By Rory J. Thompson April 30, 2014

In the 2002 sci-fi film “Minority Report,” Tom Cruise plays a futuristic police chief who manipulates multiple virtual computer screens by waving his hands in front of them. He looks like a maestro conducting an orchestra, and the resulting visual is pretty stunning.

Fast-forward now to 12 years later, and Cruise’s fiction appears to be becoming reality…of a sort.

According to a report in PCWorld, “Microsoft’s research division has developed a keyboard that can interpret basic hand gestures, potentially bridging a gap between touch devices and more traditional input methods.” How this will play out for the general public remains to be seen, but the possibilities and opportunities for an expansion of this technology seem endless.

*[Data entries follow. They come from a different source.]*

O 1.424 8.989 -4.604
O 0.022 11.414 -4.597
O -1.408 13.904 -4.593
O 1.454 13.898 -4.629
O 4.26 13.904 -4.606
Ba 0.057 16.349 -4.601
O 2.865 16.324 -4.608
O 1.377 18.829 -4.572
O 4.309 9.01 -4.544
Ti -0.011 9.714 -3.637
Ti 5.798 9.74 -3.628
Ti 2.89 14.713 -3.629
Ti 2.941 4.919 -3.491
As 3.553 11.146 -2.508
Ba 0.082 13.017 -2.354
O -1.359 5.754 -2.292
Ba 2.8 8.058 -2.312
Ba -2.804 8.169 -2.347
O 0.046 8.198 -2.261
O 3.034 12.884 -2.291
O -2.798 13.056 -2.263
Ba 5.815 13.17 -2.3
O 1.453 15.466 -2.274
O 4.291 15.512 -2.269
O 5.659 17.923 -2.302
Ba 2.826 17.973 -2.348
O 1.42 5.729 -2.205
O 5.618 8.231 -2.223
O -1.41 10.644 -2.242
O 1.826 10.643 -2.217
O -1.357 15.5 -2.241
Ba -0.002 3.24 -2.108
Ti 0.037 16.285 -1.298
Ti 5.658 16.354 -1.261
Ti 0.002 6.485 -1.235
Ti -2.806 11.391 -1.242
Ti 2.763 11.444 -0.403
Ba -0.013 9.756 0.015
O -1.457 12.277 0.047
Ba 2.869 14.728 0.017
Ba 8.489 14.733 -0.001
O 0.049 4.877 0.087
O 1.492 7.38 0.118
O 1.26 12.336 0.112
O 2.866 9.78 0.263
O 4.24 12.269 0.279
Ti -0.163 13.163 1.046
Ti 2.866 8.028 1.195
O 1.413 8.977 2.454

A periodic cell (AsBa12O35Ti12, charge -1), relaxed in r2SCAN:
60
Lattice="-5.6797 6.5584 -4.6628 2.8399 8.198 4.6628 5.6797 6.5584 -4.6628" pbc="T T T"
O 0.157 14.639 -7.014
O -2.789 9.821 -6.92
Ba 0.012 9.828 -6.94
O 2.879 9.802 -6.874
O -1.357 12.292 -6.909
O 1.459 12.261 -6.942
Ti 2.815 8.251 -5.779
Ti -0.063 13.06 -5.791
O 4.404 8.906 -4.677
O -4.098 8.988 -4.658
Ba 2.784 11.499 -4.698
O -1.36 13.959 -4.657
Ba 2.845 21.235 -4.651
O -2.807 6.536 -4.577
O 2.886 6.523 -4.559
Ba 0.009 6.604 -4.578
O -1.337 9.037 -4.583
O 1.52 9.028 -4.564
Ba -2.801 11.469 -4.614
O 0.036 11.516 -4.618
O 1.489 13.959 -4.559
O 2.888 16.376 -4.553
O 1.412 18.82 -4.616
O 4.278 13.919 -4.52
Ba 0.096 16.337 -4.501
Ti 5.807 9.577 -3.559
Ti -2.921 4.958 -3.489
Ti 2.842 14.72 -3.476
Ti -0.036 9.807 -3.372
Ba 0.01 3.269 -2.284
Ba 2.785 8.09 -2.275
Ba -2.777 8.152 -2.253
O 0.037 8.262 -2.275
O -4.087 10.585 -2.286
O -1.383 10.649 -2.267
Ba -0.057 13.142 -2.308
Ba 5.765 13.252 -2.284
O -1.356 15.57 -2.258
O -1.365 5.776 -2.218
O 1.448 5.755 -2.239
O 1.325 10.743 -2.201
As 4.323 10.688 -2.249
O -2.803 13.054 -2.238
O 2.741 13.224 -2.168
O 1.468 15.603 -2.224
O 4.328 15.594 -2.204
Ti -2.888 11.444 -1.192
Ti 0.042 16.394 -1.182
Ti 0.026 6.413 -1.093
Ti 2.613 11.62 -1.084
O 0.119 4.913 -0.033
O 1.474 7.388 0.086
Ba -0.037 9.827 0.079
O -1.368 12.294 0.105
O 2.785 9.837 0.156
O 1.378 12.327 0.189
O 4.237 12.385 0.195
Ti 5.636 13.094 1.139
Ti 2.789 8.291 1.164
O 1.486 8.992 2.381

A periodic cell (AsBa26O77Ti26, charge -1), relaxed in r2SCAN:
130
Lattice="-2.8399 11.4772 -4.6628 -8.5196 -1.6396 -9.3255 -5.6797 6.5584 9.3255" pbc="T T T"
O -9.916 4.117 -11.573
O -9.94 8.968 -11.551
Ti -11.349 9.836 -10.584
O -8.409 3.22 -9.383
Ba -8.538 8.184 -9.313
O -12.805 10.705 -9.255
O -9.976 5.717 -9.196
O -11.362 8.164 -9.214
O -9.905 10.665 -9.216
O -7.122 10.665 -9.213
Ti -8.428 1.583 -8.405
Ti -11.387 6.538 -8.214
Ti -8.498 11.465 -8.216
O -8.42 -0.137 -6.973
O -6.944 2.435 -6.977
Ba -8.473 5.031 -6.986
Ba -11.367 9.842 -6.997
Ba -5.691 9.833 -6.973
As -9.91 2.437 -6.882
O -5.678 4.906 -6.9
O -12.826 7.439 -6.903
O -9.912 7.412 -6.883
O -7.115 7.425 -6.892
O -8.516 9.833 -6.89
O -12.748 12.313 -6.88
O -9.945 12.311 -6.857
O -11.509 5.022 -6.845
Ti -5.701 3.264 -5.927
Ti -8.526 8.22 -5.888
Ti -11.355 13.125 -5.86
Ti -11.62 3.428 -5.785
Ba -5.697 6.544 -4.653
Ba -14.2 11.487 -4.658
O -5.668 1.611 -4.556
O -7.154 4.095 -4.591
O -4.235 4.122 -4.561
Ba -11.376 6.611 -4.638
O -8.518 6.557 -4.567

“Presented at the Computer Human Interaction (CHI) conference in Toronto, the prototype keyboard has 64 sensors that detect the movement of hands as they brush over the top of the keyboard,” PCWorld says. “Swiping a hand over the left or right side, for instance, can bring up left and right side menus in Windows 8. The main goal is for users to be able to keep their hands on or very close to the keyboard while typing and using input gestures,” Stuart Taylor, a Microsoft senior research engineer, told the publication.


Tom Cruise in "Minority Report." Image via The Telegraph

While using fingers or hands to scroll though pictures or menus on a smart device is commonplace, keyboards are another issue.

The Microsoft team has been working on the project for about 18 months and will continue to refine the gesture interpretation, PCWorld says. “The sensors on the keyboard are in pairs, with one sensor emitting infrared light and the other reading the light reflected back. It’s not unlike the technology in Microsoft’s Kinect gaming system.”

As the unit is still in the beta stage, there are no public, long-term plans for commercialization, Microsoft has said.  But with touchless keyboards at hand (so to speak), can other touchless apps be far behind?